WORK REQUEST
A complete answer includes every line below with the word "thallium".

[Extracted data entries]
+++
{"compound": "ZnTlGe", "space_group": "P63mc", "method": "PW91", "density of states within about 0.2 eV of the Fermi level [states/eV per atom]": 0.434}
{"compound": "Pt3NiGeSi3", "space_group": "Pm", "system": "[100] axis strained uniaxially by +1%", "method": "PBE", "density of states within about 0.2 eV of the Fermi level [states/eV per atom]": 0.278}
{"compound": "SnGe", "space_group": "C2/m", "system": "+1.5% biaxial strain in the (010) plane", "method": "rSCAN", "density of states within about 0.2 eV of the Fermi level [states/eV per atom]": 0.424}
{"compound": "Ga3NPAs", "space_group": "P3m1", "method": "r2SCAN", "density of states within about 0.2 eV of the Fermi level [states/eV per atom]": 0.077}
{"compound": "Pb2CuIn", "space_group": "P4/mmm", "system": "constrained to the Pt2CuIn lattice", "method": "LDA", "density of states within about 0.2 eV of the Fermi level [states/eV per atom]": 0.293, "mean Fermi velocity [10⁵ m/s]": 12.47}
{"compound": "PtNi3Ge4", "space_group": "Pm", "system": "(100) plane strained biaxially by +0.75%", "method": "PBEsol", "density of states within about 0.2 eV of the Fermi level [states/eV per atom]": 0.332, "mean in-plane stress, positive in tension [GPa]": 1.574}
{"compound": "Ni2InSb", "space_group": "P21", "system": "under 16 GPa", "method": "LDA", "density of states within about 0.2 eV of the Fermi level [states/eV per atom]": 0.382}
{"compound": "HfZrN2", "space_group": "P-6m2", "method": "PBE", "density of states within about 0.2 eV of the Fermi level [states/eV per atom]": 0.772, "mean Fermi velocity [10⁵ m/s]": 2.977}
{"compound": "hexagonal tungsten carbide", "lab value": "shear modulus = 304 GPa (polycrystal, ultrasonic velocities to 14 GPa), Young's modulus = 700 GPa (approximate), C11 = 720 GPa (single crystal, ultrasonic pulse-echo), C12 = 254 GPa (single crystal, ultrasonic pulse-echo), C13 = 267 GPa (single crystal)", "method": "PBE", "density of states within about 0.2 eV of the Fermi level [states/eV per atom]": 0.139, "shear modulus (Hill average) [GPa]": 290.2, "Young's modulus (Hill average) [GPa]": 698.5, "elastic constant C11 [GPa]": 718.9, "elastic constant C12 [GPa]": 234.3, "elastic constant C13 [GPa]": 168.1}
{"compound": "Cu3AuCl4", "space_group": "I4/mmm", "method": "PBE", "remark": "doubtful", "density of states within about 0.2 eV of the Fermi level [states/eV per atom]": 0.216}
{"compound": "HfRuN2", "space_group": "P-6m2", "method": "PBE", "density of states within about 0.2 eV of the Fermi level [states/eV per atom]": 0.715, "mean Fermi velocity [10⁵ m/s]": 2.676}
{"compound": "YHf2Ta", "space_group": "Pmm2", "system": "-0.8% biaxial strain in the (001) plane", "method": "PBE", "density of states within about 0.2 eV of the Fermi level [states/eV per atom]": 0.987, "energy relative to the unstrained cell [meV/atom]": 1.709, "mean in-plane stress, positive in tension [GPa]": -1.448}
{"compound": "TaWN2", "space_group": "Pmm2", "method": "vdW-DF2", "density of states within about 0.2 eV of the Fermi level [states/eV per atom]": 0.441, "mean Fermi velocity [10⁵ m/s]": 4.474}
{"compound": "CdGeO2Br2", "space_group": "Pmm2", "method": "LDA", "remark": "doubtful", "density of states within about 0.2 eV of the Fermi level [states/eV per atom]": 0.036}
{"compound": "NbSiC2", "space_group": "R3m", "method": "PBE", "density of states within about 0.2 eV of the Fermi level [states/eV per atom]": 0.453, "mean Fermi velocity [10⁵ m/s]": 3.429}
{"compound": "Ga4AsSb3", "space_group": "Cmmm", "method": "PBEsol", "remark": "doubtful: it relaxed to a cell whose proportions differ from the given one's by over 8%", "density of states within about 0.2 eV of the Fermi level [states/eV per atom]": 0.478}
{"compound": "VReS4", "space_group": "P-6m2", "system": "under 6 GPa", "method": "rev-vdW-DF2", "density of states within about 0.2 eV of the Fermi level [states/eV per atom]": 0.764}
{"compound": "CoNiSn4", "space_group": "R-3m", "method": "r²SCAN+rVV10", "density of states within about 0.2 eV of the Fermi level [states/eV per atom]": 0.302}
{"compound": "bismuth ferrite", "space_group": "R3m", "lab value": "BiFeO3 (perovskite, R3c): ordered moment = 3.7 μB (for Fe, neutron diffraction)", "method": "PBEsol", "density of states within about 0.2 eV of the Fermi level [states/eV per atom]": 0.548, "spin polarisation near the Fermi level [%]": -58.56, "largest spin moment on one atom [μB]": 2.842}
{"compound": "Ni2GeSi", "space_group": "Pmn21", "system": "[100] axis strained uniaxially by -1.2%", "method": "RPBE", "density of states within about 0.2 eV of the Fermi level [states/eV per atom]": 0.321}
{"compound": "C40 tantalum disilicide", "space_group": "P6422", "system": "[1-100] axis strained uniaxially by +3%", "method": "SCAN", "density of states within about 0.2 eV of the Fermi level [states/eV per atom]": 0.328, "energy relative to the unstrained cell [meV/atom]": 13.15, "uniaxial stress, positive in tension [GPa]": 9.517}
{"compound": "CdSn2CuO4", "space_group": "P4mm", "method": "r2SCAN", "remark": "doubtful", "density of states within about 0.2 eV of the Fermi level [states/eV per atom]": 0.109}
{"compound": "NaSb", "space_group": "P4/mmm", "system": "(001) in-plane biaxial strain of +2%, no out-of-plane cell relaxation", "method": "PBEsol", "density of states within about 0.2 eV of the Fermi level [states/eV per atom]": 0.338, "mean Fermi velocity [10⁵ m/s]": 11.33, "energy relative to the unstrained cell [meV/atom]": 5.315, "mean in-plane stress, positive in tension [GPa]": 1.965}
{"compound": "Mo2GaC MAX phase", "method": "rVV10", "density of states within about 0.2 eV of the Fermi level [states/eV per atom]": 0.607}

Computed values

LDA predicts that the (0001) surface of TaZn3 (space group P63/mmc) (6.7 Å film) has a density of states within about 0.2 eV of the Fermi energy of 0.959 states/eV per atom.

r2SCAN+SOC predicts that the PtGaAl4 (110) surface (space group No. 141) (10.5 Å thick) has a density of states within about 0.2 eV of the Fermi energy of 0.328 states/eV per atom.

vdW-DF3-opt2 predicts that the ZrNi4P2 (001) surface (space group No. 136) (8.9 Å thick) has a density of states within about 0.2 eV of the Fermi energy of 0.761 states/eV per atom.

HSE06 gives the SrSc4Ni5 (110) surface (space group No. 123) (6.8 Å thick) a density of states within about 0.2 eV of the Fermi energy of 0.449 states/eV per atom.

PBEsol predicts that the Ni3Fe (100) surface (space group No. 129) (3.7 Å thick) has a density of states within about 0.2 eV of the Fermi energy of 1.448 states/eV per atom, a spin polarisation of the electronic states near the Fermi level of -76.26 % and a maximum local spin moment of 2.807 μB.

r2SCAN predicts that a (110) thin film of Y4RuCu3 (slab thickness of about 7 Å) has a density of states within about 0.2 eV of the Fermi energy of 0.745 states/eV per atom.

r2SCAN+SOC gives the SnGe2 (001) surface (space group No. 63) (d_slab = 6.9 Å, hydrogen termination) a density of states within about 0.2 eV of the Fermi energy of 0.033 states/eV per atom.

SCAN+rVV10 predicts that Y6Al2N (space group No. 225) has a density of states within about 0.2 eV of the Fermi energy of 0.792 states/eV per atom.

r2SCAN predicts that Hf2MoIn (space group No. 123) has a density of states within about 0.2 eV of the Fermi energy of 0.505 states/eV per atom and a mean carrier speed at the Fermi energy of 4.477 10⁵ m/s.

LDA gives Ti2CoGa (space group No. 123) a density of states within about 0.2 eV of the Fermi energy of 1.193 states/eV per atom and a mean carrier speed at the Fermi energy of 1.943 10⁵ m/s.

HSE06 gives the YAgCu (110) surface (space group No. 107) (5.0 Å thick) a density of states within about 0.2 eV of the Fermi energy of 0.583 states/eV per atom.

HSE06 gives the (100) surface of La3FeC3 (space group Cmcm) (8.6 Å film) a density of states within about 0.2 eV of the Fermi energy of 0.276 states/eV per atom, a spin polarisation of the electronic states near the Fermi level of 62.72 % and a maximum local spin moment of 1.843 μB.

r2SCAN gives the BaSrPdAl (11-20) surface (space group No. 160) (6.6 Å thick) a density of states within about 0.2 eV of the Fermi energy of 0.912 states/eV per atom.

HSE06 gives the Au6CuAl2 (001) surface (space group No. 69) (12.4 Å thick) (remark: doubtful) a density of states within about 0.2 eV of the Fermi energy of 0.278 states/eV per atom.

r2SCAN gives Ta2NbRu2Cu (space group No. 99) a density of states within about 0.2 eV of the Fermi energy of 0.636 states/eV per atom.

LDA predicts that the SrCoSi (100) surface (space group No. 129) (5.8 Å thick) has a density of states within about 0.2 eV of the Fermi energy of 0.855 states/eV per atom.

LDA predicts that Ba3SnCl2 (space group No. 71) has a density of states within about 0.2 eV of the Fermi energy of 0.267 states/eV per atom.

LDA gives RuPt4Pd (space group P4/mmm) a density of states within about 0.2 eV of the Fermi energy of 1.381 states/eV per atom.

BEEF-vdW gives the La2Ni2GeSi (11-20) surface (space group No. 187) (4.1 Å thick) a density of states within about 0.2 eV of the Fermi energy of 1.230 states/eV per atom.

PBEsol+D3(BJ) predicts that an ultrathin sheet of AgCuS6 (space group No. 12) (2-layer stack) has a density of states within about 0.2 eV of the Fermi energy of 0.337 states/eV per atom.

PBEsol gives YScIrZn (space group F-43m) a density of states within about 0.2 eV of the Fermi energy of 0.551 states/eV per atom, a mean carrier speed at the Fermi energy of 5.388 10⁵ m/s, a Hill-averaged shear modulus GH of 33.62 GPa, an E_VRH of 91.84 GPa, an elastic stiffness c11 of 157.5 GPa and an elastic stiffness c12 of 92.50 GPa.

LDA predicts that the BaFe2Se4 (100) surface (space group No. 87) (11.5 Å thick) has a density of states within about 0.2 eV of the Fermi energy of 1.055 states/eV per atom, a spin polarisation of the electronic states near the Fermi level of 9.30 % and a maximum local spin moment of 1.804 μB.

MS-B86bl gives the Pd5Zn (10-10) surface (space group No. 189) (12.3 Å thick) a density of states within about 0.2 eV of the Fermi energy of 1.622 states/eV per atom.

PBEsol gives the Sc6CN2 (100) surface (space group No. 12) (6.9 Å thick) a density of states within about 0.2 eV of the Fermi energy of 0.884 states/eV per atom.

OFR2 gives the La3Pt2NiIn3 (10-10) surface (space group No. 189) (19.7 Å thick) a density of states within about 0.2 eV of the Fermi energy of 0.823 states/eV per atom.

rMS-RPBEl gives a (101) thin film of W2Cr (thickness ≈ 12 Å, indexed as {310} in the underlying cubic cell, Mo substituted for the outermost W) a density of states within about 0.2 eV of the Fermi energy of 0.700 states/eV per atom.

r2SCAN+SOC predicts that SrZn2In (space group No. 160) has a density of states within about 0.2 eV of the Fermi energy of 0.407 states/eV per atom and a mean carrier speed at the Fermi energy of 6.751 10⁵ m/s.

PBEsol predicts that the (101) surface of V3B2 (space group P4/mbm) (9.2 Å film) has a density of states within about 0.2 eV of the Fermi energy of 0.586 states/eV per atom.

HSE12s predicts that the (001) surface of FeAuZn (space group P4/nmm) (9.5 Å film) has a density of states within about 0.2 eV of the Fermi energy of 0.308 states/eV per atom, a spin polarisation of the electronic states near the Fermi level of -30.68 % and a maximum local spin moment of 3.263 μB.

r2SCAN gives the Y2Hf2N3 (001) surface (space group No. 12) (10.9 Å thick) a density of states within about 0.2 eV of the Fermi energy of 0.457 states/eV per atom.

HISS gives a (11-20) film of PdSe2 (about 8 Å thick, with Pt for the outermost Pd) a density of states within about 0.2 eV of the Fermi energy of 0.505 states/eV per atom.

GAM gives the Hf3Mn2Ir (101) surface (space group No. 123) (12.0 Å thick) a density of states within about 0.2 eV of the Fermi energy of 0.619 states/eV per atom, a spin polarisation of the electronic states near the Fermi level of -27.17 % and a maximum local spin moment of 4.087 μB.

Simulation summary

Compound	Symmetry	Functional	Result
ordered Hg₀.₅Cd₀.₅Se	R3m, rhombohedral	r²SCAN+rVV10	zz component of the Cd electric-field-gradient tensor in its principal axis system 0.59 ×10²¹ V/m²; (V_xx − V_yy)/V_zz at the Cd site 0.00
K3Ca2NpO6	C2/m	r²SCAN shifted to the HSE06 gap	refractive index n for 589 nm light polarised almost normal to the a–b plane 1.78; refractive index at 589 nm in a direction 7° from the a axis 1.83; refractive index along the b axis at 589 nm 1.84
francium lithium magnesium sulfide (FrLiMgS₂)	I4̄m2, tetragonal	r²SCAN+rVV10	E(VB) − E(VB−1) 0.00 eV
V₂Ir₃Pt intermetallic	Cmmm, orthorhombic	r²SCAN	bare intraband plasma frequency ħω_p 4.55 eV; minimum unscreened plasma energy over polarizations 4.18 eV; percentage of solar radiation absorbed by an opaque slab 33 %; visible transmittance T_vis at a film thickness of 10 nm 9 %; bandwidth of hyperbolic dispersion 0.00 eV; ⟨ε_2^inter⟩ (800–2500 nm) 60
thallium gold technetium oxide (TlAuTc₂O₈)	C2/m, monoclinic	r²SCAN+rVV10	conduction-band effective mass 2.90 m0
potassium thallium silver chloride (KTlAgCl₄)	Cmcm, orthorhombic	r²SCAN+rVV10	zz component of the Ag electric-field-gradient tensor in its principal axis system -4.89 ×10²¹ V/m²; (V_xx − V_yy)/V_zz at the Ag site 0.00
TaPdPt₆ intermetallic	P4/mmm, tetragonal	r²SCAN	optical reflectivity R at 450 nm 66 %; optical reflectivity R at 550 nm 67 %; optical reflectivity R at 633 nm 66 %; optical reflectivity R at 650 nm 65 %
ordered TiGa₁.₅Al₁.₅	Pmmm, orthorhombic	r²SCAN	interband part of Im ε(ω) at a photon energy of 3 eV 17; interband part of Im ε(ω) at a photon energy of 5 eV 18
MgRu2Si	Cmcm	r²SCAN	atomic volume 14.2 Å^3/atom
gold indium bismuth antimonide (Au₄InBiSb₂)	I4/mmm, tetragonal	r²SCAN	C_abs/V of a small sphere in water (400–700 nm) 7.2 μm²/μm³; C_abs/V of a small sphere in water (700–1350 nm) 1.7 μm²/μm³
Ti₈CN₂	C2/m, monoclinic	r²SCAN	shortest Ti–N bond length 2.04 Å; shortest Ti–C bond length 2.09 Å
Sc₃Cu₂Ag₃ intermetallic	P6̄2m, hexagonal	r²SCAN	intraband plasma frequency 3.11 eV; root mean square (RMS) electron velocity on the Fermi surface 3.50 ×10⁵ m/s; ρλ 19.3 ×10⁻¹⁶ Ω m²; lowest plasma frequency ω_p 2.77 eV; largest principal plasma frequency 3.69 eV; ρλ along the most favorable axis 14.9 ×10⁻¹⁶ Ω m²
AcBiO4	P21/c	r²SCAN	average Bi Bader charge 2.59 e; average Ac Bader charge 2.35 e; average O Bader charge -1.23 e
Zr₂Pd₉Au intermetallic	P4/mmm, tetragonal	r²SCAN	bare intraband plasma frequency ħω_p 3.92 eV; minimum unscreened plasma energy over polarizations 2.13 eV; lowest plasmon energy 8.98 eV; percentage of solar radiation absorbed by an opaque slab 43 %; visible transmittance T_vis at a film thickness of 10 nm 10 %; bandwidth of hyperbolic dispersion 0.00 eV
rubidium technetium oxide (Rb₃TcO₃)	Cmcm, orthorhombic	r²SCAN	electron m* (∥ b) 39 m0; m_e* along a 43 m0
yttrium copper telluride (Y₆CuTe₂)	P6̄2m, hexagonal	r²SCAN+rVV10	intraband plasma frequency 2.17 eV; root mean square (RMS) electron velocity on the Fermi surface 2.53 ×10⁵ m/s; ρλ 28.0 ×10⁻¹⁶ Ω m²; lowest plasma frequency ω_p 1.39 eV; largest principal plasma frequency 3.20 eV; ρλ along the most favorable axis 13.7 ×10⁻¹⁶ Ω m²
Mg3Rh2Ga2	R-3m	r²SCAN	rigidity modulus 37.2 GPa; Young's modulus (Y) 98.2 GPa; Poisson ratio (ν) 0.32; theoretical density 6.08 g/cm^3; bulk modulus under hydrostatic loading 83.4 GPa; universal anisotropic index 2.1
scandium hafnium selenide (Sc₂HfSe₄)	Cmmm, orthorhombic	r²SCAN	ε_1 at 633 nm 2.6; absorptive part ε_2 of the complex permittivity for 633 nm light 1.7
TeS	P2₁2₁2₁, orthorhombic	r²SCAN+rVV10	hole effective mass along the a axis 0.57 m0; b-axis hole mass m_h,b 1.5 m0; hole effective mass along the c axis 1.6 m0
Sr2LaOsO6	P21/c	r²SCAN	ΔE to next VB (same spin) 0.08 eV
Ba2Pd2Zn15	R-3m	r²SCAN	zz component of the Ba electric-field-gradient tensor in its principal axis system 1.96 ×10²¹ V/m²; (V_xx − V_yy)/V_zz at the Ba site 0.00; magnitude of e²qQ/h at the Ba site 11.2 MHz; highest ν_NQR(Ba) 5.59 MHz; zz component of the Pd electric-field-gradient tensor in its principal axis system 1.45 ×10²¹ V/m²; (V_xx − V_yy)/V_zz at the Pd site 0.00
ScFeRhIr intermetallic	F4̄3m, cubic	r²SCAN	optical reflectivity R at 450 nm 55 %; optical reflectivity R at 550 nm 54 %; optical reflectivity R at 633 nm 57 %; optical reflectivity R at 650 nm 58 %
SrY4Rh5	P4/mmm	r²SCAN	optical reflectivity R at 450 nm 35 %; optical reflectivity R at 550 nm 44 %; optical reflectivity R at 633 nm 53 %; optical reflectivity R at 650 nm 54 %
NdCuAl₃ intermetallic	I4mm, tetragonal	r²SCAN	ΔH_f -0.52 eV atom⁻¹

Ti2WB2 (P4/mbm, tetragonal), (100) facet, 9.0-Å-thick slab; LDA (remark: doubtful: it includes the strain energy of another functional's geometry); surface energy 3.81 J/m2
TiVC (I-42d, tetragonal), (110) facet, 9.7-Å-thick slab; MACE-MPA-0 (machine-learned potential); surface energy 2.95 J/m2
Ti2CO (I4_1/amd, tetragonal), (110) facet, 7.5-Å-thick slab; r2SCAN; surface energy 2.89 J/m2
alpha-B, (10-11) facet, 12.0-Å-thick slab; r²SCAN+D3(BJ) (remark: doubtful: it includes the strain energy of another functional's geometry); surface energy 2.75 J/m2
ScIn3GaN5 (R3m), (11-20) surface, 3.4 Å film; AM05 (remark: doubtful: it includes the strain energy of another functional's geometry); surface energy 1.23 J/m2
SrCaNF (R3m, rhombohedral), (11-20) facet, 10.8-Å-thick slab; r²SCAN-L (remark: doubtful: it includes the strain energy of another functional's geometry); surface energy 1.06 J/m2
In4GaP4Sb (Imm2, orthorhombic), (010) facet, 8.4-Å-thick slab; PET-OMat-S+D3(BJ) (machine-learned potential); surface energy 0.71 J/m2
Ag2CuSbSe4 (I-42m, tetragonal), (100) facet, 11.5-Å-thick slab; HISS (remark: doubtful: it includes the strain energy of another functional's geometry); surface energy 0.60 J/m2
Hf2Au3Cu (P4mm), (110) surface, 7.4 Å film; HSE06 (remark: doubtful: it includes the strain energy of another functional's geometry); surface energy 1.30 J/m2
CaSn2 (R-3m, rhombohedral), (11-20) facet, 11.1-Å-thick slab; MS0 (remark: doubtful: it includes the strain energy of another functional's geometry); surface energy 0.81 J/m2
Ta11W (Cmmm, orthorhombic), (010) facet, 13.9-Å-thick slab; HSE06 (remark: doubtful: it includes the strain energy of another functional's geometry); surface energy 2.65 J/m2
Hf2Ge (I4/mcm, tetragonal), (100) facet, 6.5-Å-thick slab; PBEsol; surface energy 2.62 J/m2
Cr2Pd6Ni (Fmmm, orthorhombic), (001) facet, 11.6-Å-thick slab; r2SCAN (remark: not the ground state; doubtful); surface energy 1.78 J/m2
NbFe2In (Fm-3m, cubic), (110) facet, 8.6-Å-thick slab; MS-PBEl (remark: doubtful: it includes the strain energy of another functional's geometry); surface energy 1.97 J/m2
Mg2Rh3In (Cmmm), (100) surface, 11.0 Å film; HSE06 (remark: doubtful: it includes the strain energy of another functional's geometry); surface energy 1.71 J/m2
Ba2VO4 (I4/mmm, tetragonal), (001) facet, 19.9-Å-thick slab; SevenNet-l3i5 (machine-learned potential); surface energy 0.23 J/m2
RuRh3Co2 (P3m1, trigonal), (11-20) facet, 4.0-Å-thick slab; r2SCAN; surface energy 2.54 J/m2
CuSn2As3 (Cc, monoclinic), (010) facet, 6.2-Å-thick slab; r2SCAN; surface energy 0.65 J/m2
rocksalt GaTe (Fm-3m, cubic), (001) facet, 17.4-Å-thick slab; vdW-DF-cx (remark: doubtful: it includes the strain energy of another functional's geometry); surface energy 0.46 J/m2
TaAu4 (I4/mmm, tetragonal), (110) facet, 6.2-Å-thick slab; HSE12s (remark: doubtful: it includes the strain energy of another functional's geometry); surface energy 1.39 J/m2
tetragonal FeSi2, (101) facet, 11.9-Å-thick slab; PBEsol; surface energy 1.83 J/m2
K4ZnSb2 (R-3m, rhombohedral), (10-10) facet, 8.6-Å-thick slab; LDA (remark: doubtful: it includes the strain energy of another functional's geometry); surface energy 0.33 J/m2
Sc3NiZn2 (P4/mmm, tetragonal), (110) facet, 6.8-Å-thick slab; LDA (remark: doubtful: it includes the strain energy of another functional's geometry); surface energy 1.79 J/m2
WMoSi2 (P4mm), (110) surface, 11.2 Å film; HSE06 (remark: doubtful: it includes the strain energy of another functional's geometry); surface energy 2.49 J/m2
MoPt2Ge3 (Pmc2_1, orthorhombic), (110) facet, 10.1-Å-thick slab; SOGGA (remark: doubtful: it includes the strain energy of another functional's geometry); surface energy 1.84 J/m2
AgCu2Al (Pmmn), (100) surface, 4.3 Å film; HSE06 (remark: doubtful: it includes the strain energy of another functional's geometry); surface energy 1.06 J/m2
Sc5GeTe4 (I4/m, tetragonal), (100) facet, 18.2-Å-thick slab; LDA (remark: doubtful: it includes the strain energy of another functional's geometry); surface energy 0.95 J/m2
Sc4TiO4Se4 (C2/m, monoclinic), (100) facet, 13.1-Å-thick slab; SevenNet-0 (machine-learned potential); surface energy 0.61 J/m2
Sc4Ru3Ga (R-3m, rhombohedral), (10-10) facet, 6.5-Å-thick slab; HSEsol (remark: doubtful: it includes the strain energy of another functional's geometry); surface energy 2.24 J/m2
La5AgZn4 (P4/mmm, tetragonal), (110) facet, 7.9-Å-thick slab; HSE06 (remark: doubtful: it includes the strain energy of another functional's geometry); surface energy 0.82 J/m2
Y2Rh2In (Immm, orthorhombic), (010) facet, 11.6-Å-thick slab; WC (remark: doubtful: it includes the strain energy of another functional's geometry); surface energy 1.63 J/m2
CaMgAu2 (P4/mmm, tetragonal), (110) facet, 9.7-Å-thick slab; r2SCAN; surface energy 0.70 J/m2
+++
ANSWER SPACE
thallium gold technetium oxide (TlAuTc₂O₈)	C2/m, monoclinic	r²SCAN+rVV10	conduction-band effective mass 2.90 m0
potassium thallium silver chloride (KTlAgCl₄)	Cmcm, orthorhombic	r²SCAN+rVV10	zz component of the Ag electric-field-gradient tensor in its principal axis system -4.89 ×10²¹ V/m²; (V_xx − V_yy)/V_zz at the Ag site 0.00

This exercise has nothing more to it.